Osaki – a kind of posh version of London Docklands
Technically – although there's nothing technical about it – Thursday was a day off. I'd tried to get on a plant visit, which would have taken up the entire day, but had been unsuccessful, so the day was mine. I did need to see how easy (or otherwise) it would be for me to reach the offices of a big company I was visiting on Friday, so I set off early, first for breakfast in a Starbuck's (the aforementioned mint tea and banana) and then I explored a bit of the city. I started off at Roppongi underground station, travelled a couple of stops to Ebisu and then switched to the JR line, which is not part of the metro system, more a kind of Overground train the runs in a circle around the city, meaning I had to pay separately. It was a couple of stops, possibly three, to Osaki, which was a bit like Docklands, but slightly more exclusive, and I made my way to the building I needed to locate. It was easy: an 11-minute walk from Osaki station, so that was dry run sorted, so to speak, now all that remained was the real thing on Friday.

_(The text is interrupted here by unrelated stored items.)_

First-principles data

* LaDyO3 (lanthanum dysprosium oxide) (space group Pnma): r2SCAN (on a learned potential's structures, which DFT didn't relax again where its forces were small, with any size correction from that potential's own relaxations) migration barrier for O by vacancies along the easiest path 0.51 eV
* Ta3O6N (space group Cm): r2SCAN (on a learned potential's structures, which DFT didn't relax again where its forces were small, with any size correction from that potential's own relaxations) (remark: here with no correction for the supercell's size) migration barrier for O by vacancies along the easiest path 0.94 eV
* Al2MoO6 (space group P42/mnm): r2SCAN+U (on a learned potential's structures, which DFT didn't relax again where its forces were small, with any size correction from that potential's own relaxations) migration barrier for O by vacancies along the easiest path 1.33 eV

Calculations on the (110) facet of Mg₂V₂O₇ (magnesium pyrovanadate) (#12) (15.1-Å-thick slab) with r²SCAN+D3(BJ) yield an IP of 7.80 eV.

With DFT-HSE06, we obtain for the orthorhombic GdO₃V(100) surface (5.6-Å-thick slab) (remark: not the ground state) an IP of 4.26 eV.

With DFT-PBEsol, we obtain for the (100) facet of barium strontium iron oxide Ba₂SrFeO₆ (#87) (5.9-Å-thick slab) an IP of 3.96 eV.

Calculations on the (100) surface of TiGeO4 (C2/m) (4.7 Å film) with DFT-HSE06 yield an IP of 7.31 eV.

Computed values

* W-decorated (11-23)[1-100] symmetric tilt grain boundary in hcp Ru, substituted for Ru, areal solute concentration 1.21 atoms/nm²: r²SCAN minimum W-Ru internuclear distance 2.65 angstrom, Bader charge qB of the W impurity 0.86 e, expansion normal to the boundary relative to the clean boundary 0.01 angstrom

Later, I resisted the temptation to eat Chinese in Osaki and instead pushed on to a place called Shibiya where I found an Indonesian restaurant for lunch. After what was an enjoyable meal of chicken curry with rice and a small cake for dessert, not forgetting a non-alcohol Suntory beer, I headed back to the station and stopped off at two guitar shops, one selling Fender Stratocasters and the other specialising in bass guitars. I was there for all of five minutes before pushing on further to Shinjuki, Tokyo's answer to Oxford Street. I checked out a few stores with no intention of buying anything and when I got back to my hotel I discovered that there was a Hard Rock Café close by and headed in the general direction. It would be good to have something a little wholesome, so once seated I chose Atlantic salmon with mashed potato, greens and carrots – that was the good bit, the bad bit was the dessert of apple cobbler, which might have been fine if it hadn't been drenched in caramel sauce. A little custard would have sufficed, but no, this was just awful. I say awful, I finished the lot, it was very tasty, but it was awful in the sense of not being very healthy. I might have given up drinking, but I've got to give up cakes and sweet things too.